Kazakh copper producer Kazakhmys has secured a bigger-than-expected $2.7 billion loan from China in a sign of strengthening ties between the two countries, the head of Kazakhstan's state welfare fund said. China has invested $13 billion into the oil-rich former Soviet republic this year through a series of energy sector acquisitions and loans as part of its wider regional strategy to secure supply of resources.
The money has come in very handy a time when Kazakhstan's other potential benefactors - Western Europe and Russia - have been mired in recession. Kazakhmys will use its loan from China's state-run Development Bank to develop its Bozshakol copper project. It had originally expected to get a $2 billion loan.
"Such a big project, for $2.7 billion, will stimulate the development of other production areas (in the metals sector) through a multiplication effect," Kairat Kelimbetov, the head of Kazakh state welfare fund Samruk-Kazyuna - a shareholder in Kazakhmys - told Reuters in an interview.

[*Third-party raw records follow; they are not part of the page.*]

Within ML-r²SCAN with hybrid band edges, amorphous Ga0.6La0.4O1.5 on 4H-SiC (remark: a learned potential made the glass; this method failed a lab check) is found to have an electron barrier of -0.13 eV.

Mg<sub>0.6</sub>Hf<sub>0.4</sub>O<sub>1.4</sub> on a 4H-SiC substrate was studied in ML-r²SCAN with hybrid band edges (remark: a learned potential made the glass; this method failed a lab check), where its electron barrier equals 0.53 eV.

Sr<sub>0.9</sub>Ge<sub>0.1</sub>O<sub>1.1</sub> on a SiGe<sub>3</sub> substrate was studied in ML-r²SCAN with hybrid band edges (remark: a learned potential made the glass; this method failed a lab check), where its electron barrier equals 1.48 eV.

Y<sub>0.6</sub>P<sub>0.4</sub>O<sub>1.9</sub> on a monolayer WSe<sub>2</sub> substrate was studied in ML-r²SCAN with hybrid band edges (remark: a learned potential made the glass; this method failed a lab check), where its electron barrier equals 2.60 eV.

Within ML-r²SCAN with hybrid band edges, Zr<sub>0.9</sub>Ta<sub>0.1</sub>O<sub>2.05</sub> on an InGaP<sub>2</sub> substrate (remark: a learned potential made the glass; this method failed a lab check) is found to have an electron barrier of 1.42 eV.

Si<sub>0.8</sub>Tm<sub>0.2</sub>O<sub>1.9</sub> on a monolayer WS<sub>2</sub> substrate was studied in ML-r²SCAN with hybrid band edges (remark: a learned potential made the glass; this method failed a lab check; 4f levels left out), where its electron barrier equals 2.43 eV.

amorphous Si0.8Al0.2O1.63N0.18 on InAlAs2 was studied in ML-r²SCAN with hybrid band edges (remark: a learned potential made the glass; this method failed a lab check), where its electron barrier equals 3.19 eV.

Al<sub>0.8</sub>Ge<sub>0.2</sub>O<sub>1.6</sub> on an InAs substrate was studied in ML-r²SCAN with hybrid band edges (remark: a learned potential made the glass; this method failed a lab check), where its electron barrier equals 3.11 eV.

Within ML-r²SCAN with hybrid band edges, Ca<sub>0.6</sub>Si<sub>0.4</sub>O<sub>1.02</sub>N<sub>0.25</sub> on a Ge substrate (remark: a learned potential made the glass; this method failed a lab check) is found to have an electron barrier of 2.72 eV.

Within ML-r²SCAN with hybrid band edges, Nb<sub>0.7</sub>Ga<sub>0.3</sub>O<sub>2.2</sub> on a GaN substrate (remark: a learned potential made the glass; this method failed a lab check) is found to have an electron barrier of 1.03 eV.

amorphous Zr0.8Ca0.2O1.1N0.47 on GaN was studied in ML-r²SCAN with hybrid band edges (remark: a learned potential made the glass; this method failed a lab check), where its electron barrier equals 0.95 eV.

Within ML-r²SCAN with hybrid band edges, amorphous Sc0.9Hf0.1O1.55 on GaN (remark: a learned potential made the glass; this method failed a lab check) is found to have an electron barrier of 1.70 eV.

amorphous Ga0.8Nb0.2O1.7 on SiGe was studied in ML-r²SCAN with hybrid band edges (remark: a learned potential made the glass; this method failed a lab check), where its electron barrier equals 0.45 eV.

Within ML-r²SCAN with hybrid band edges, NbO<sub>0.8</sub>Cl<sub>0.8</sub> on an InGaAs<sub>2</sub> substrate (remark: a learned potential made the glass; this method failed a lab check) is found to have an electron barrier of 1.62 eV.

China's investment could help Kazakhstan diversify its economy away from oil and metals exports, dependence on which deepened the economic impact of the global financial crisis. It could also provide a market for new Kazakh goods. "I think we have an access to an ocean, not an ocean of water but an ocean of opportunities; the major driver of the global economy lives... and develops next to us," Kelimbetov said.